See how other people do things
Study the experts and do what they do. You can determine their effectiveness by looking at their results. By observing them you will develop your awareness, increase your choices and get a clear possible picture of the outcome that you desire. Nothing is impossible if someone has done it. Then you copy what they are doing by taking the same actions. Successful people help you develop a positive mindset of expecting things to work out.
Planning and preparation
Planning and preparation allow you to expect better results and achieve your goals. Mindstorming ideas, setting goals and writing down your action steps are the preparation that you need to take to qualify yourself to produce results and have control. The time spent on this activity will never become wasted energy. Everything counts. Plan and prepare your days, weeks, months and years ahead because that is where you are going to spend your life. Planning and preparation bring a state of mind in which nothing seems impossible. How true are the words, “He who fails to plan, plans to fail!”
Use your brain and mind effectively
You may have been tricked into believing that you are ineffective, incompetent and that many things are impossible. Your beliefs, identity and the language you use on yourself have brought about your predicaments. You can re-train yourself to change your life story by using your brain and your mind to re-frame and learn new tricks. Only you have the power over the pictures you want to see, or the words you want to hear and the feelings you want to experience internally. Whatever happens inside will reveal on the outside. So for now, concentrate on changing within, the magic outside will follow.

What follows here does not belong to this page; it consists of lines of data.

DFT results

Gd<sub>3</sub>CuO<sub>6</sub> (P-1), Cu–Gd exchange defect, charge: 0 by r²SCAN (remark: ends as another defect, in which an exchanged atom lies far from the site that it was given) -> E<sub>f</sub> (close antisite pair) 0.99 eV
β-silicon nitride, migration of the Fe interstitial, +1 charge state, unpaired electrons: 3 by r²SCAN (remark: this method missed its lab check) -> activation energy for migration along [0 0 1] 0.54 eV
Zr<sub>2</sub>Ag(0 0 1) surface (I4/mmm), Zr-terminated, with Zr beneath by r²SCAN -> work function φ 3.8 eV
Li<sub>6</sub>Ho(BO<sub>3</sub>)<sub>3</sub> (P2<sub>1</sub>/c), Si replacing B, site multiplicity 4, Wyckoff letter e, coordinates 0.06 0.62 0.69 by r2SCAN with HSE06 band edges (remark: 4f levels left out) -> (1+/1-) transition level above the valence band 4.52 eV, (1+/1-) transition level below the conduction band 2.07 eV
SiSe2 (P21/c), Se vacancy, site 4e at 0.16 0.03 0.2 by r2SCAN+rVV10 with HSE06 band edges (remark: further charges may be stable) -> (2+/0) transition level above the valence band 0.24 eV, (2+/0) transition level below the conduction band 2.85 eV
Pb(OH)Cl (C2/m), self-trapped hole by r2SCAN+rVV10 -> polaron stabilization energy 0.28 eV, energy level above the valence band maximum 1.07 eV, lattice distortion energy 0.79 eV, hopping barrier 0.12 eV
Ba<sub>2</sub>CaTe<sub>3</sub> (P-3m1), interstitial Ba by r2SCAN+rVV10 with HSE06 band edges -> number of unpaired electrons (q = +2) 0.00, number of unpaired electrons (q = +1) 1
SrSc<sub>2</sub>S<sub>4</sub> (Pnma), Mn replacing Sc, crystallographic site 4c, frac. coords. [0.08, 0.25, 0.9] by r2SCAN with HSE06 band edges -> zero-phonon line energy E<sub>ZPL</sub> for capture of an electron by the defect with charge 0 1.27 eV, relaxation energy for electron capture in charge state 0 0.56 eV, mean phonon energy ħω for electron capture at q = 0 34 meV, Huang–Rhys factor (lower bound) for electron capture in the 0 charge state 16.5, classical activation energy for non-radiative electron capture by a centre of charge 0 0.23 eV, PL peak position for radiative electron capture by the 0 charge state 0.71 eV
Mg<sub>4</sub>ZnO<sub>5</sub>(3 1 -2) surface (C2/m), Mg<sub>4</sub>ZnO<sub>5</sub>-terminated, with Mg<sub>4</sub>ZnO<sub>5</sub> beneath by r²SCAN -> specific surface energy 1.0 J/m²
Sr<sub>4</sub>MoO<sub>6</sub>(0 0 1) surface (C2/c), Sr-terminated, with 2 O beneath and, on the other side, O-terminated, with 2 Sr beneath by r2SCAN+U -> average surface energy 1.05 J/m², unoccupied surface-state position below the conduction band edge 0.12 eV, tensile surface stress averaged over both faces and all in-plane directions 0.4 N/m
zinc orthoarsenate (P2<sub>1</sub>/c), Zn-on-As antisite by r2SCAN with HSE06 band edges -> number of unpaired electrons (q = +2) 3, number of unpaired electrons (q = +1) 0.00, number of unpaired electrons (q = 0) 1, number of unpaired electrons (q = -1) 2, number of unpaired electrons (q = -2) 1, number of unpaired electrons (q = -3) 0.00
AlB2-type holmium diboride(10-11) surface, B-terminated, with Ho beneath by r²SCAN -> specific surface energy 1.9 J/m²
gallium(III) nitride, defect pair of In replacing Ga and a vacancy on the Ga sublattice by HSE06 (remark: In_Ga–v_Ga can rearrange into a lower defect; shallow levels aren't counted) -> most negative stable charge state -3 e
silicon, defect pair of a substitutional S atom and a Ni interstitial defect by r²SCAN -> E<sub>bind</sub> for S<sub>Si</sub><sup>••</sup> + Ni<sub>i</sub><sup>×</sup> ⇌ (S<sub>Si</sub>–Ni<sub>i</sub>)<sup>••</sup> (positive if bound) 0.12 eV, E<sub>bind</sub> for S<sub>Si</sub><sup>•</sup> + Ni<sub>i</sub><sup>×</sup> ⇌ (S<sub>Si</sub>–Ni<sub>i</sub>)<sup>•</sup> (positive if bound) 0.17 eV, E<sub>bind</sub> for S<sub>Si</sub><sup>×</sup> + Ni<sub>i</sub><sup>×</sup> ⇌ (S<sub>Si</sub>–Ni<sub>i</sub>)<sup>×</sup> (positive if bound) 0.44 eV
sapphire (aluminum oxide), defect pair of F replacing O and Zr replacing Al by r²SCAN -> E<sub>bind</sub> for F<sub>O</sub><sup>•</sup> + Zr<sub>Al</sub><sup>•</sup> ⇌ (F<sub>O</sub>–Zr<sub>Al</sub>)<sup>••</sup> (positive if bound) -0.48 eV, E<sub>bind</sub> for F<sub>O</sub><sup>•</sup> + Zr<sub>Al</sub><sup>×</sup> ⇌ (F<sub>O</sub>–Zr<sub>Al</sub>)<sup>•</sup> (positive if bound) 0.23 eV, E<sub>bind</sub> for F<sub>O</sub><sup>•</sup> + Zr<sub>Al</sub>′ ⇌ (F<sub>O</sub>–Zr<sub>Al</sub>)<sup>×</sup> (positive if bound) 1.11 eV, E<sub>bind</sub> for F<sub>O</sub>′ + Zr<sub>Al</sub><sup>×</sup> ⇌ (F<sub>O</sub>–Zr<sub>Al</sub>)′ (positive if bound) 2.27 eV, E<sub>bind</sub> for F<sub>O</sub>′ + Zr<sub>Al</sub>′ ⇌ (F<sub>O</sub>–Zr<sub>Al</sub>)′′ (positive if bound) 2.48 eV
Mo<sub>3</sub>Al<sub>8</sub>(3 1 -2) surface (C2/m), Mo<sub>3</sub>Al<sub>8</sub>-terminated, with Mo<sub>3</sub>Al<sub>8</sub> beneath by r²SCAN -> outward shift δz of outer Mo atoms with respect to mid-slab -0.14 angstrom
Ca0.125Y0.875VO3 (Pnma), random alloy by HSE06 -> calculated electronic band gap 1.4 eV
lithium gallium oxide(1 1 0) surface (Pna2<sub>1</sub>), LiO-terminated, with Li beneath, from the bulk band edges by HSE06 -> ionization potential (IP) 8.0 eV
YMgInS<sub>4</sub> (Imma), Li replacing Mg by r2SCAN with HSE06 band edges -> 300 K emission peak width (FWHM) for capture of a CBM electron by the 0 charge state 0.45 eV
TlPrMo2O8 (P4/nnc), (112) surface, ending in O over O by r²SCAN -> outward shift δz of outer O atoms with respect to mid-slab -0.65 angstrom
La<sub>2</sub>NiSb(1 0 0) surface (Pnma), Ni-terminated, with La beneath by r2SCAN+rVV10 -> work function φ 2.4 eV
aluminum nitride, defect pair of O replacing N and a vacancy on the Al sublattice by HSE06 (remark: v_Al can rearrange into a lower defect) -> E<sub>bind</sub> for O<sub>N</sub><sup>•</sup> + V<sub>Al</sub><sup>×</sup> ⇌ (O<sub>N</sub>–V<sub>Al</sub>)<sup>•</sup> (positive if bound) 1.31 eV, E<sub>bind</sub> for O<sub>N</sub><sup>•</sup> + V<sub>Al</sub>′ ⇌ (O<sub>N</sub>–V<sub>Al</sub>)<sup>×</sup> (positive if bound) 2.15 eV, E<sub>bind</sub> for O<sub>N</sub><sup>•</sup> + V<sub>Al</sub>′′ ⇌ (O<sub>N</sub>–V<sub>Al</sub>)′ (positive if bound) 2.60 eV, E<sub>bind</sub> for O<sub>N</sub><sup>•</sup> + V<sub>Al</sub>′′′ ⇌ (O<sub>N</sub>–V<sub>Al</sub>)′′ (positive if bound) 3.03 eV
Sr14Al8Ge3 (R-3), (10-11) surface, ending in half a plane of Sr over Al, from the bulk band edges by r²SCAN -> ionization potential (IP) 3.0 eV
monoclinic hafnia, defect pair of S replacing O and a vacancy on the O sublattice by HSE06 (remark: S_O–v_O(+8) is lower with its parts further apart; S_O–v_O(+8) has rearranged away from the named sites; S_O–v_O(+8) may not be converged; the host may rearrange around S_O–v_O(+8); a level of S_O–v_O may be missing) -> magnetic moment (q = +8) 0 μ_B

Self-efficacy, then, seems to be the magic wand that guarantees a great life. How right Bandura was when he wrote, “We find that people’s beliefs about their efficacy affects the sorts of choices they make in very significant ways. In particular, it affects their levels of motivation and perseverance in the face of obstacles. Most success requires persistent efforts, so low self-efficacy becomes a self-limiting process. In order to succeed, people need a sense of self-efficacy, strung together with resilience to meet the inevitable obstacles and inequities of life.” You now know all the tools to build your self-efficacy, so build away and construct the life of your dreams.